The key advantage that Twitter has over SMS today is it offers us the ability to visualise trends in the conversational activity.

For example, Twitter has released today a chart illustrating the frequency of Twitter activity during the Super Bowl. Meanwhile, back in 2009, The New York Times provided us with an interactive chart mapping the Twitter conversation flow during the match.

Imagine how much more valuable a visualisation layer on global SMS activity would be.

I say that because one would expect significantly more people are using SMS than Twitter to communication their impressions of the game.

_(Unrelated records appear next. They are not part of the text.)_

{"formula": "CF4", "sg": "Fdd2, #43", "xc": "PBEsol+D3", "theoretical direct gap Eg,dir [eV]": 10.83}
{"formula": "Pb3HgZn3S7", "sg": "R3m", "xc": "DFT-HSE06", "theoretical bandgap [eV]": 1.32}
{"formula": "L11 AgSbTe2", "xc": "DFT-PBEsol", "B0 [GPa]": 61, "experiment": "AgSbTe2 (rocksalt (B1), disordered Ag/Sb, Fm-3m): bulk modulus = 45 GPa (powder, 300 K, high-pressure X-ray diffraction)"}
{"formula": "ClCuI", "sg": "P1, #1", "case": "P1 order with 50% unlike pairs", "xc": "LDA+U", "remark": "doubtful: it includes the strain energy of another functional's geometry", "energy difference ΔE with respect to the P-1 arrangement having 54% dissimilar-atom pairs [meV/atom]": 10.49}
{"formula": "CMoNTa", "sg": "P63mc, #186", "case": "P3m1 order with 25% unlike pairs", "xc": "r²SCAN-L", "remark": "doubtful: it includes the strain energy of another functional's geometry", "energy difference ΔE with respect to the P3m1 arrangement having 12% dissimilar-atom pairs [meV/atom]": 19.19}
{"formula": "CdMg2O4Zn", "sg": "P3m1, #156", "xc": "PBEsol+D4", "orientationally averaged effective hole mass (harmonic average) [m₀]": 0.932}
{"formula": "GdSb2Y", "sg": "R-3m, #166", "xc": "PET-OMat-S (machine-learned potential)", "remark": "without LO-TO splitting", "maximum zone-center phonon frequency (no LO-TO splitting) [cm-1]": 160}
{"formula": "TaTi2Mo13", "sg": "P4/mmm", "xc": "DFT-PBEsol", "wavenumber of the lowest-lying optical phonon at the Brillouin zone centre (negative if imaginary) [cm-1]": 135.7}
{"formula": "Cd3S2Te", "sg": "Cm, #8", "case": "+4.5% biaxial strain in the (001) plane, other dimensions held", "xc": "DFT-HSE06", "effective mass of electrons [m₀]": 0.13}
{"formula": "HI2K", "sg": "R-3m, #166", "xc": "HISS", "mean atomic volume [Å³ per atom]": 46.6}
{"formula": "AlIn4P2Sb3", "sg": "C2, #5", "xc": "DFT-r2SCAN", "theoretical direct gap Eg,dir [eV]": 0.651}
{"formula": "Al6Co5Ni", "sg": "Cmmm, #65", "xc": "DFT-r2SCAN", "mean atomic volume [Å³ per atom]": 11.3}
{"formula": "FeCo4Ni8", "sg": "C2/m", "xc": "DFT-HSE06", "theoretical bandgap [eV]": 0.00}
{"formula": "LaO2", "sg": "Fm-3m, #225", "xc": "DFT-r2SCAN", "ρ [g/cm3]": 5.999, "mean nearest-neighbour (NN) spacing [angstrom]": 2.486, "length of lattice vector a [angstrom]": 5.741, "O-site bond length averaged over the 4 nearest neighbours [angstrom]": 2.486}
{"formula": "As2FeV", "sg": "Pmc21, #26", "xc": "DFT-r2SCAN", "mean atomic volume [Å³ per atom]": 14.8}
{"formula": "Ga5Ni2Pt2Ru", "sg": "P4mm, #99", "xc": "PET-OMat-S (machine-learned potential)", "remark": "without LO-TO splitting", "maximum zone-center phonon frequency (no LO-TO splitting) [cm-1]": 237}
{"formula": "Hf3Se5Te3Ti", "sg": "P3m1, #156", "case": "+0.8% uniaxial strain along [1-100]", "xc": "rev-vdW-DF2", "E_strained − E_unstrained [meV/atom]": 0.453, "uniaxial stress σ (positive in tension) [GPa]": 0.762}
{"formula": "AlGa2", "sg": "I4/mmm, #139", "xc": "DFT-r2SCAN", "theoretical bandgap [eV]": 0.00}
{"formula": "VMo2", "sg": "I4/mmm", "xc": "DFT-r2SCAN", "heat of formation [eV atom⁻¹]": -0.13}
{"formula": "AlRu3SbY", "sg": "P-6m2, #187", "xc": "AM05", "net magnetic moment μ [μ_B/atom]": 0.00}
{"formula": "Mg2SiTe4", "sg": "I-42m, #121", "xc": "DFT-PBEsol", "B0 [GPa]": 23}
{"formula": "Ba3O9ScTi2", "sg": "P-3m1, #164", "xc": "MACE-MPA-0 (machine-learned potential)", "B0 [GPa]": 138}
{"formula": "Ni2CuGa", "sg": "P4/mmm", "xc": "DFT-r2SCAN", "heat of formation [eV atom⁻¹]": -0.27}
{"formula": "C10H12As2O4", "sg": "P-1", "xc": "r²SCAN+D4", "remark": "doubtful", "orientationally averaged effective hole mass (harmonic average) [m₀]": 5.497}
{"formula": "CuGaHg2S4", "sg": "I-42m, #121", "xc": "PET-MAD-S 1.6 (machine-learned potential)", "elastic stiffness coefficient c44 [GPa]": 27.26, "Poisson's ratio (Voigt–Reuss–Hill average)": 0.357, "polycrystalline longitudinal sound velocity [km/s]": 3.870, "polycrystalline transverse sound velocity [km/s]": 1.826, "Debye temperature from elastic constants [K]": 218.0}
{"formula": "CaPbMo2O8", "sg": "I-4", "xc": "SevenNet-l3i5 (machine-learned potential)", "mean atomic volume [Å³ per atom]": 14.6}
{"formula": "C4H10N2O2", "sg": "Pnma, #62", "case": "+1.6% biaxial strain in the (100) plane, other dimensions held", "xc": "HSE06+D3", "mean nearest-neighbour (NN) spacing [angstrom]": 1.111, "shortest center-to-vertex distance in the O coordination polyhedron [angstrom]": 1.263, "first-shell O bond distance (max.) [angstrom]": 1.263}
{"formula": "Ca3YNP2", "sg": "Immm", "case": "+0.75% uniaxial strain along [001]", "xc": "GW (G₀W₀@HSE06)", "theoretical direct gap Eg,dir [eV]": 1.986}
{"formula": "C2CdSiZr4", "sg": "P-6m2, #187", "xc": "DFT (LDA)", "density of states N(E) averaged over approximately EF ± 0.2 eV [states/eV per atom]": 0.539}
{"formula": "Cd2Se3TeZn2", "sg": "P3m1, #156", "xc": "PBEsol0", "theoretical bandgap [eV]": 1.34}
{"formula": "NbPtS8Sn2", "sg": "P2/m, #10", "xc": "r²SCAN+rVV10", "ρ [g/cm3]": 5.044, "mean nearest-neighbour (NN) spacing [angstrom]": 2.494, "length of lattice vector a [angstrom]": 6.210, "unit cell dimension b [angstrom]": 3.587, "c [angstrom]": 11.55, "conventional unit-cell parameter β [deg]": 90.06}
{"formula": "PW", "sg": "Fm-3m, #225", "xc": "RPA@r²SCAN", "relative total energy (Pnma phase taken as zero) [meV/atom]": 811.7}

Prior to this years game Light Speed Research undertook a study on behalf of Greenfield Communications on what people would be doing during this years Super Bowl broadcast. The research paper is full of interesting insights like 21% of females watch the Super Bowl for the ads and only 2% watch it for the half-time show. 18 percent said they would be checking out ads online from their phones.

The most interesting insight in relation to this post is the news that 59 percent indicated they would be sending emails or SMS messages about the game from their mobile phones.

Imagine being able to model that SMS  data to discover who the influencers are across the Global Text Messaging network in the same way that the UK based 2009 start-up Peer Index has modeled the raw Twitter data  to reveal who are the Top 50 UK fashion insiders using Twitter.

The problem of course is the Telcos and the handset platform providers will struggle to commercialize the Social Graph embedded in the SMS data simply because of the privacy issue.

This also illustrates the obvious limits of social media as a tool of choice  for mapping the social graph. When the majority of conversations – and certainly all of the important ones – are conducted privately (i.e. via email and SMS) then the value of the social graph is marginal at best.

The challenge for Nokia, and for any player in the mobile devices space for that matter, is to build the next generation public:private conversational platform. A device that allows the handset owner to seamlessly navigate between their public and private persona.

You could describe it as a mobile dashboard for generation me. A place where they can monitor, measure and manage their public and private personas. Both in the digital and the real world.